MONTREAL — Quebec Premier François Legault is under pressure over his government’s investment in a planned battery factory near Montreal, as Swedish manufacturer Northvolt cuts costs following a slowdown in demand for electric vehicles.
Opposition leaders at the Quebec legislature on Tuesday called on the Coalition Avenir Québec government to be more transparent about its agreement with Northvolt for the $7-billion project. They want to know what conditions are attached to the $710 million in public funds the province has already committed.
Legault, who touted the plant as the “greenest electric battery factory in the world” when he announced it one year ago, used more muted language on Tuesday. “When you want to develop, you have to take calculated risks. Otherwise, you don’t advance,” he said in the national assembly. “We think this is a special opportunity for Quebec.”
Normand Mousseau, scientific director of the Trottier energy institute at Polytechnique Montréal, said the Quebec government failed to communicate to the public that the Northvolt deal was inherently uncertain.
“I think the main issue was the fact that the government didn’t present this as what it is, which is a risky investment,” he said. “It was presented as a done deal.”
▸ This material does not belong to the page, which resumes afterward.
First-principles data

HSE gives SiGe (space group P3m1, #156) a calculated largest energy gap near the Fermi level of 0.971 eV and a calculated gap between the highest occupied and lowest unoccupied levels of 0.971 eV. Experimentally, Si0.5Ge0.5 (alloy, amorphous) has an optical gap of 1.43 eV (film, hydrogenated a-Si,Ge:H, about 50 at.% Ge, magnetron sputtered, Tauc plot). PET-MAD-S 1.6 (machine-learned potential) gives Sn₂Zn₃MgSi₂N₈ (space group C2, #5) a Voigt–Reuss–Hill shear modulus of 90.05 GPa, a Young's modulus (Voigt–Reuss–Hill average) of 228.8 GPa, a maximum zone-centre phonon frequency ω_max of the modelled cell of 815.0 cm⁻¹, an energy relative to the composition-weighted average of Mg₂SnSiN₄ and Zn₂SnSiN₄ in their I4̄ forms of -0.996 meV per atom, a Poisson's ratio ν_H in the Hill approximation of 0.270 and an aggregate compressional wave velocity V_P of 7.229 km s⁻¹. r²SCAN+D3(BJ) predicts that Mo₄S₅Se₃ (space group P3m1, #156) has a lattice constant a of 3.216 Å and a unit-cell edge length c of 25.20 Å. GGA-PBEsol predicts that a (0001) slab of quartz (silicon dioxide) (space group P3₁21, #152) (slab thickness = 12.7 Å) has an electron affinity of 4.7 eV. Experimentally, SiO2 (amorphous) has an electron affinity of 0.9 eV (300 K, approximate). DFT-LDA predicts that a sheet of 3R-MoTe2 (space group R3m) (3 layers) has a calculated minimum direct energy gap of 0.945 eV. In the lab, bulk MoTe2 (P63/mmc) shows a smallest direct gap of 1.03 eV (room-temperature photoluminescence). GGA-PBE predicts that the (101) surface of SrFe2As2 (space group I4/mmm) (7.5 Å film) (remark: doubtful) has a mean NN distance of 2.462 Å, a film thickness measured between the outermost atomic centers of 5.763 Å and a closest atom–atom distance of 2.255 Å. r²SCAN gives the (110) surface of ScAlN2 (space group P4/mmm) (15.0 Å film) a calculated minimum direct energy gap of 1.534 eV. GGA-PBE predicts that SiGe₅N₈ (space group Pm, #6) has an average ε_∞ of 5.055 and a static refractive index n(0) averaged over directions of 2.248. GGA-PBEsol gives GaAlIr₂ (space group P4/mmm, #123) (remark: doubtful: the cell and its end members may not have kept one structure) an energy relative to the composition-weighted average of IrGa and IrAl in their Pm3̄m forms of 9.470 meV per atom. AM05 predicts that a tetragonal tungsten silicide(001) slab (slab thickness = 7.8 Å) has a work function of 4.4 eV. Measurements on WSi2 (I4/mmm) find a work function of 4.62 eV. PET-OMAD-S (machine-learned potential) predicts that the neutral point defect Au(Ga) in AlGaAu (space group I4̄m2, #119) (biaxially strained by +4.5% in the (001) plane, supercell of 24 atoms, pure-element chemical potentials) has a defect formation energy of 0.2 eV. GGA-PBE gives the (111) surface of NaTl-type LiZn (space group Fd-3m) (10.5 Å film) a γ_surf of 1.3 J m⁻². GW (G₀W₀@PBE) gives AlGaO₃ (space group R32, #155) a calculated E_gap of 6.3 eV. In the lab, AlGaO3 (alloy, R-3c) shows a band gap of 6.45 eV (film, XPS energy-loss onset). GGA-PBEsol gives the neutral point defect V(N) (next to 6 Hf) in Zr₂Hf₂CN₃ (space group P6̄m2, #187) (32-atom cell, μ_i = μ_i(pure element)) a defect formation energy of 4.4 eV. optB88-vdW gives an isolated sheet of aluminium antimonide (space group R3̄m, #166) (1 layer thick) (remark: doubtful) a work function of 4.7 eV. Measurements on AlSb (zincblende, F-43m) find a work function of 4.86 eV. r²SCAN predicts that the point defect Ni(Pt) in face-centered cubic platinum (6.25% Ni substitution) has an average DOS within approximately ±0.4 eV of the Fermi level of 1.535 states/eV per atom. PBE+D3(BJ) gives the point defect Cd(Bi) (3-fold site) in BiSbS₃ (space group Cm, #8) (1 out of 6) (remark: doubtful) a total spin moment per cell of 0.011 μB and a maximum local spin moment of 0.012 μB. DFT-LDA predicts that a B20 RuGe(001) slab (space group P2₁3, #198) (slab thickness = 9.8 Å) (remark: doubtful: it includes the strain energy of another functional's geometry) has a γ_surf of 2.1 J m⁻². GGA-PBEsol predicts that Zr2AlC MAX phase (space group P63/mmc) has an average DOS within approximately ±0.4 eV of the Fermi level of 0.427 states/eV per atom. GGA-PBE gives a Nb₂CTe(100) slab (space group Imm2, #44) (slab thickness = 8.0 Å) a work function of 4.4 eV. GGA-PBEsol gives NbHfNO₃ (space group P2₁, #4) a volume per atom of 11 Å3/atom. MACE-MPA-0 (machine-learned potential) predicts that NaCuSe (space group P4/nmm) has a heat of formation of -0.6 eV per atom. GGA-PBE predicts that the (010) surface of M'-YTaO4 (space group P2/c) (10.8 Å film) has an electron affinity of 3.5 eV. GGA-PBE gives a GaInPAs(112̄0) slab (space group R3m, #160) (slab thickness = 4.1 Å) an electron affinity of 3.6 eV. PBEsol+D3 predicts that the (110) surface of CaC2-I (space group I4/mmm) (8.1 Å film) has a VBM depth below vacuum of 4.9 eV. GGA-PBE predicts that As substituting for Si in WGeSi (space group I4mm) (1 in 9) (remark: doubtful: it includes the strain energy of another functional's geometry) has a substitution energy of 0.9 eV. GGA-PBEsol gives a scandium orthoniobate(001) slab (space group I4₁/a, #88) (slab thickness = 10.6 Å) (remark: doubtful: it includes the strain energy of another functional's geometry) a γ_surf of 0.9 J m⁻². GGA-PBEsol predicts that a Zr₂NC(112̄0) slab (space group R3̄m, #166) (slab thickness = 4.9 Å) has an average DOS within approximately ±0.2 eV of the Fermi level of 0.411 states/eV per atom. GGA-PBEsol gives CaMg7O2F12 (space group Pm) a volumetric mass density of 3.257 g/cm^3, a mean NN distance of 2.010 Å, a lattice constant a of 4.926 Å, a lattice constant b of 6.844 Å, a unit-cell edge length c of 7.124 Å and a ∠(a, c) of the conventional cell of 93.36 deg. HSE gives a (111) slab of cubic rubidium hexabromostannate(IV) (slab thickness = 12.7 Å) a calculated minimum direct energy gap of 2.546 eV. GGA-PBEsol gives the point defect Sn(Al) (next to 3 As and 1 P) in Al₃PAs₂ (space group P3m1, #156) (8.33% Sn substitution) a lattice constant a of 3.993 Å, a unit-cell edge length c of 9.750 Å, an average nearest-neighbor distance at the 4-coordinate dopant site of 2.602 Å and a per-atom volume change ΔV/V_0 of 1.641 %. GGA-PBE predicts that the point defect C(O) (site 1 of 3) in Al₅BaO₉ (space group P6₃/mmc, #194) (1 out of 18) has a substitution energy of 7.8 eV.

On Monday, Northvolt announced it is laying off 1,600 employees at its plants in Sweden, totalling one-fifth of its workforce. The company said the cuts have no impact on its plans to build a battery factory in Quebec, a message echoed Tuesday by Quebec Economy Minister Christine Fréchette.
“The project in Quebec remains a priority,” she told reporters. “We were aware that this is a new sector. And any new sector has to live with ups and downs. And so we’ve been careful in order to make sure that the protection of the public money is there.”
Earlier in the day, interim Liberal leader Marc Tanguay said the opposition party wants more details about the deal secured with Northvolt last year, including a “schedule of payments.”
The Quebec government has given Northvolt a $240-million guaranteed loan to help the company buy land about 30 kilometres east of Montreal to build its plant. The government has invested a further $270 million in Swedish parent company Northvolt AB, alongside a $200-million investment from Quebec’s pension fund manager.
On Tuesday, Fréchette confirmed the government could inject another $300 million into the project once construction has started and private financing is in place.
“We need to have a government with transparency and honesty with respect to the taxpayers’ money,” Tanguay told reporters. The Liberals are also criticizing the government for setting aside a 354-megawatt energy block for the project, which former economy minister Pierre Fitzgibbon said earlier this month could be delayed until 2028.
Moshe Lander, a senior lecturer in economics at Concordia University in Montreal, said the government should provide more information about how many jobs and how much revenue the project could generate, and how it plans to make a return on its investment. “There’s almost no transparency other than just the promise that this will be great,” he said in an interview.
Québec Solidaire spokesperson Gabriel Nadeau-Dubois told reporters Tuesday he supports the development of the battery supply chain in the province, but wants the government to provide “the bare minimum in terms of transparency and information” about a project that he said is in “serious difficulty.”
“Mr. Legault has played poker with the money of Quebecers, and now he seems like he might be losing the game,” he said.
The Parti Québécois on Monday called for an emergency debate in the legislature on the project’s future, but the Speaker rejected the request Tuesday afternoon.
Mousseau said if Quebec wants to get into the electric vehicle battery industry, it has to take some risks and find a better way of explaining the uncertainty.
“If you say, ‘That’s the deal of the century, it will transform Quebec,’ I’m not sure that’s the right way to prepare people for the fact that they’re very risky investments,” he said.
But Lander believes that at this point, Quebec should “cut (its) losses and run,” rather than risk more public funds on a project that might never get off the ground.
“They never really had an exit strategy for how they were going to get their money back, how they were going to make a return on it,” he said. “It’s just further indication that when the government tries to bet on a horse, there is the chance that the gamble is wrong.”